Task statement:
According to the blog post about the farm called The Dam, how many minutes did occupants get to evacuate their homes before the British forces set the buildings alight?

Source passage:
Showing posts with label Harrismith. Show all posts
Showing posts with label Harrismith. Show all posts

Wednesday, 22 March 2017

The Dam and Her Majesty's Apology

A page from the diary of The Dam 
The story of the character full house begins at the turn of the 19th century. Paul Michiel Bester was part of the Voortrekkers and he established the town Harrismith in the Eastern Free State in South Africa. The town was proclaimed and Paul became the first magistrate of the town. He then traded and became the owner of the farm called The Dam.

During the Anglo Boer War, Lord Roberts began a policy of farm-burning in the Orange Free State in June 1900. When Boeres were sighted within 20 miles from a Boer homestead, the occupants were given 10 minutes to evacuate their homes with a few belongings before the building were set alight by British forces. The animals destroyed and the homeowners sent to the nearest concentration camp.
Most of the burnings in the Free State were carried out by Colonel Mike Rimington's notorious Colonial Force, The Rimington Guides (Tigers).

Mary Bester (nee |Mandy) and her sister, who were English speaking, sere alone on the farm The Dam, as Mary's husband Paul Michiel, had been captured in September 1900 and were in Tin Town concentration camp in Ladysmith. When Rimington Tigers arrived Mary was asked, "Madam, have you seen any Boers around?" (which they pronounced BOARS, as in males pig). "Yes" she replied, "Down at the pig stay!"

Records provided:
DFT results

CsLaTeCl2 in Cmcm | r²SCAN+rVV10 | cell volume per atom 39 Å3/atom
Ac6OsO12 in R-3 | DFT (r2SCAN) | cell volume per atom 18 Å3/atom
BaSc(BO3)2 in R-3 | DFT (r2SCAN) | cell volume per atom 13 Å3/atom
NaInSn2Br8 in P2/m | r²SCAN+rVV10 | cell volume per atom 32 Å3/atom
Mg2As2O5 in P-1 | DFT (r2SCAN) | cell volume per atom 13 Å3/atom
Sc3GaAl2 in P4/mmm | DFT (r2SCAN) | cell volume per atom 19 Å3/atom
Mn2NiAl3 in P4/mmm | DFT (r2SCAN) | cell volume per atom 13 Å3/atom
Sr2SmPaO6 in P21/c | DFT (r2SCAN) | cell volume per atom 16 Å3/atom
SrPt3As in P4mm | DFT (r2SCAN) | cell volume per atom 19 Å3/atom
Ni6Ge2As in P-62m | DFT (r2SCAN) | cell volume per atom 12 Å3/atom
Cs2HgI2Br2 in P21/m | r²SCAN+rVV10 | cell volume per atom 43 Å3/atom
Ca2ScHfBi4 in P2/m | r²SCAN+rVV10 | cell volume per atom 30 Å3/atom
Zr5Co2Cu in I4/mcm | DFT (r2SCAN) | cell volume per atom 18 Å3/atom
Ba2RhZrO6 in Fm-3m | DFT (r2SCAN) | cell volume per atom 14 Å3/atom
Eu6TeO12 in R-3 | DFT (r2SCAN) | cell volume per atom 14 Å3/atom
Cs4K3BaCl8 in R-3m | r²SCAN+rVV10 | cell volume per atom 36 Å3/atom
VPd3Pt3 in P63/m | DFT (r2SCAN) | cell volume per atom 15 Å3/atom
NpPN in Cmcm | DFT (r2SCAN) | cell volume per atom 16 Å3/atom
Ra2CdMoO6 in Fm-3m | DFT (r2SCAN) | cell volume per atom 15 Å3/atom
WCo5 in P-62m | DFT (r2SCAN) | cell volume per atom 11 Å3/atom
Ce2PuO4Te in P4/mmm | r²SCAN+U | cell volume per atom 18 Å3/atom
Y3PdGa3 in C2/m | DFT (r2SCAN) | cell volume per atom 22 Å3/atom
Au3BiSb in P-1 | DFT (r2SCAN) | cell volume per atom 23 Å3/atom
CaCO3 in P21 | DFT (r2SCAN) | cell volume per atom 12 Å3/atom; vs measured: CaCO3 (R-3c): volume 12.27 Å³/atom (diffraction)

Answer to the exercise:
10 minutes